Three hundred attendees left snow-bound Canada to attend the Pipe Line Contractors Association of Canada’s (PLCAC) 57th annual meeting at the Hyatt Regency, Maui, Hawaii, in mid April. There were representatives present from the Association’s 33 regular and 62 associate member firms, plus the pipeline craft unions and various guests including several past presidents.
A special presentation was made at the annual banquet honoring long-time executive director Barry Brown, who retired at the end of 2010. Brown was made an honorary member of the PLCAC and a video was shown with clips from numerous members thanking him for his service. He was replaced by the new executive director, Neil Lane.

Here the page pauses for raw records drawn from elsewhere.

# Simulated properties of Li20Zr2Ti, polymorph S5

Li20Zr2Ti is treated as an alloy, with no charges. A structure search gave the polymorphs and their orderings their names. “The learned potential” is the interatomic potential of that search. These logs supplement a report on the compound, whose other calculations supply the inputs that aren't derived here.

S5, an ordered state, as relaxed in r²SCAN+rVV10 with no U, in fractional coordinates:
P1; a 3.060, b 5.012, c 62.538, α 90.1, β 91.3, γ 90.0
Li 0.965 0.962 0.580
Li 0.006 0.962 0.666
Li 0.405 0.451 0.422
Li 0.129 0.934 0.926
Li 0.736 0.949 0.146
Li 0.486 0.959 0.623
Li 0.892 0.948 0.407
Li 0.549 0.471 0.768
Li 0.288 0.455 0.249
Li 0.724 0.444 0.118
Li 0.937 0.964 0.494
Li 0.450 0.467 0.509
Li 0.509 0.465 0.681
Li 0.028 0.470 0.724
Li 0.380 0.947 0.364
Li 0.833 0.951 0.321
Li 0.095 0.957 0.840
Li 0.112 0.440 0.899
Li 0.242 0.451 0.162
Li 0.779 0.956 0.233
Li 0.964 0.466 0.552
Li 0.992 0.460 0.638
Li 0.411 0.956 0.451
Li 0.636 0.435 0.943
Li 0.594 0.451 0.856
Li 0.482 0.461 0.595
Li 0.882 0.447 0.379
Li 0.558 0.967 0.796
Li 0.298 0.952 0.277
Li 0.217 0.943 0.102
Li 0.926 0.462 0.466
Li 0.448 0.967 0.537
Li 0.528 0.967 0.709
Li 0.050 0.972 0.753
Li 0.336 0.451 0.336
Li 0.806 0.452 0.292
Li 0.064 0.463 0.812
Li 0.611 0.944 0.883
Li 0.264 0.955 0.189
Li 0.767 0.456 0.205
Zr 0.176 0.940 0.019
Zr 0.159 0.438 0.988
Zr 0.201 0.441 0.071
Zr 0.653 0.937 0.973
Ti 0.695 0.941 0.059
Ti 0.682 0.440 0.032
Li has 12 neighbours at 3.00–3.31 Å; Zr has 10 or 12 neighbours at 2.91–3.25 Å (uncounted ones from 3.20); Ti has 10 or 12 neighbours at 2.91–3.14 Å (uncounted ones from 3.09, among them Li).

A calculation below may use another cell or other axes, or relax the structure again.

## Charges and bonding of Li20Zr2Ti in polymorph S5

It is one ordered structure, in space group P1.

Bader's analysis divides space at the surfaces across which the electron density has no gradient, so that each nucleus has a basin. The basins were found in the density of all electrons, rebuilt from the projector-augmented waves, with the weights of Yu and Trinkle in critic2. The smooth valence density was then added up in them, since a grid can't resolve the cusps at the nuclei.

The cell has 46 atoms, and these vectors in Å, which fix the axes x, y and z and all fractional coordinates: a₁ = (3.0596, 0.0011, -0.0026); a₂ = (0.0005, 5.0115, 0.0043); a₃ = (-1.4104, 0.0439, 62.5221). The density is that of r²SCAN+rVV10 in VASP at 600 eV, on an 11×7×1 mesh of k-points, and is tabulated on a grid of 54×90×1080 points.

| 900 | 3×10¹⁸ | −0.431 | −540 | −572 | −582 | −541 | −551 | 4.96×10¹⁵ |
| 900 | 10¹⁹ | −0.337 | −436 | −468 | −479 | −437 | −447 | 1.65×10¹⁶ |
| 900 | 3×10¹⁹ | −0.250 | −340 | −374 | −384 | −341 | −352 | 4.87×10¹⁶ |
| 900 | 10²⁰ | −0.152 | −233 | −271 | −282 | −235 | −246 | 1.55×10¹⁷ |
| 900 | 3×10²⁰ | −0.052 | −130 | −182 | −193 | −132 | −146 | 4.02×10¹⁷ |
| 900 | 10²¹ | +0.123 | −31 | −150 | −135 | −39 | −70 | 6.78×10¹⁷ |

With four different tenths of the k-points left out of the fit, the mean S at 300 K and 10¹⁹ electrons per cm³ is −419.2, −419.3, −420.0 and −419.5.

### Limits

The error bar on a Seebeck coefficient from the bands alone is its largest change when a tenth of the k-points is left out of the fit. That covers the sampling alone, and not the functional or the model. Spin–orbit coupling is left out of S4, though heavy elements make up much of a band edge in the run that relaxed the cell, so that side's mass is uncertain. No power factor is given for holes. The holes' conductivity mass is over 3 electron masses, so they would go only about an atomic spacing between collisions, and band transport doesn't describe them. No power factor is given for electrons. The electrons' conductivity mass is over 3 electron masses, so they would go only about an atomic spacing between collisions, and band transport doesn't describe them. The holes are so heavy that they may hop, and the Seebeck coefficient of a band then doesn't apply. The electrons are so heavy that they may hop, and the Seebeck coefficient of a band then doesn't apply. The bands are taken as rigid, and as they are at 0 K. Whether the crystal can be doped so far, or survives these temperatures, isn't decided here.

Presiding over the meeting was Association President Kevin Waschuk of Waschuk Pipe Line Construction, Ltd. Waschuk noted that 2010 was not a great year, remarking that “this past year was an extremely interesting and challenging year for the unionized pipeline industry in Canada. Coming off two of our busiest years in the history of our Association, members knew that the mainline business would be entering the slow part of the industry cycle and it did.”
In 2010, PLCAC members reported a total of 2.67 million man-hours worked on pipeline projects in Canada. That marked a significant decline of almost 40% over the previous two years, all attributed to the decline in mainline construction, Waschuk said. .
“Our contractors installing gas distribution systems worked 1.7 million man-hours during 2010, consistent with hours recorded over the past five years,” he added.
Among its accomplishments, including safety initiatives and workforce attraction programs, the Association successfully concluded the renegotiation of both its mainline and distribution agreements for another three years. Work activity for 2011 is promising although Waschuk acknowledged that workforce issues, highlighted by a critical shortage of skilled pipeline workers, will continue to plague the industry.
He noted that the industry – through the PLCAC and its craft unions – needs to continue to develop policies designed to attract labor.
“PLCAC member experience, combined with the pipeline craft unions, is the advantage we have over many of our competitors for such labor,” Waschuk explained.
The outlook for 2011 and beyond is encouraging, he reported.
“In terms of gas distribution construction work, the volume of activity in 2010 was close to that of the levels attained since 2005. And that was in the face of a slowdown in residential housing construction that was expected to impact this segment. The outlook for 2011 continues to look stable.
“In terms of mainline construction activity,” Waschuk continued, “we expect to see some smaller projects beginning this summer with more starting in the winter, leading into a potentially very active 2012 and beyond.”
Winner of this past year’s James L. Abraham Pipeline Construction Safety Award in the mainline category was O.J. Pipelines Canada. (Robert B. Somerville Co. Limited and Waschuk Pipe Line also had no-lost- time injuries but did not work as many hours as O.J.). In the distribution category, the winner was also Robert B. Somerville Co. Limited. The specialty contractor – transportation category — was awarded to Premay Pipeline Hauling L.P. In the specialty contractor maintenance category, the award went to Summit Pipeline Services Ltd. and the specialty contractor testing award was received by Testco Western Corporation.
The recipient of the Jack Cressey Future Leader Award went to Jason Thompson of Michels Canada Company. This award recognizes leadership and is open to all Association members’ employees who have not yet attained executive status at their company.
The 2012 annual convention will take place June 3-7 in Whistler, B.C.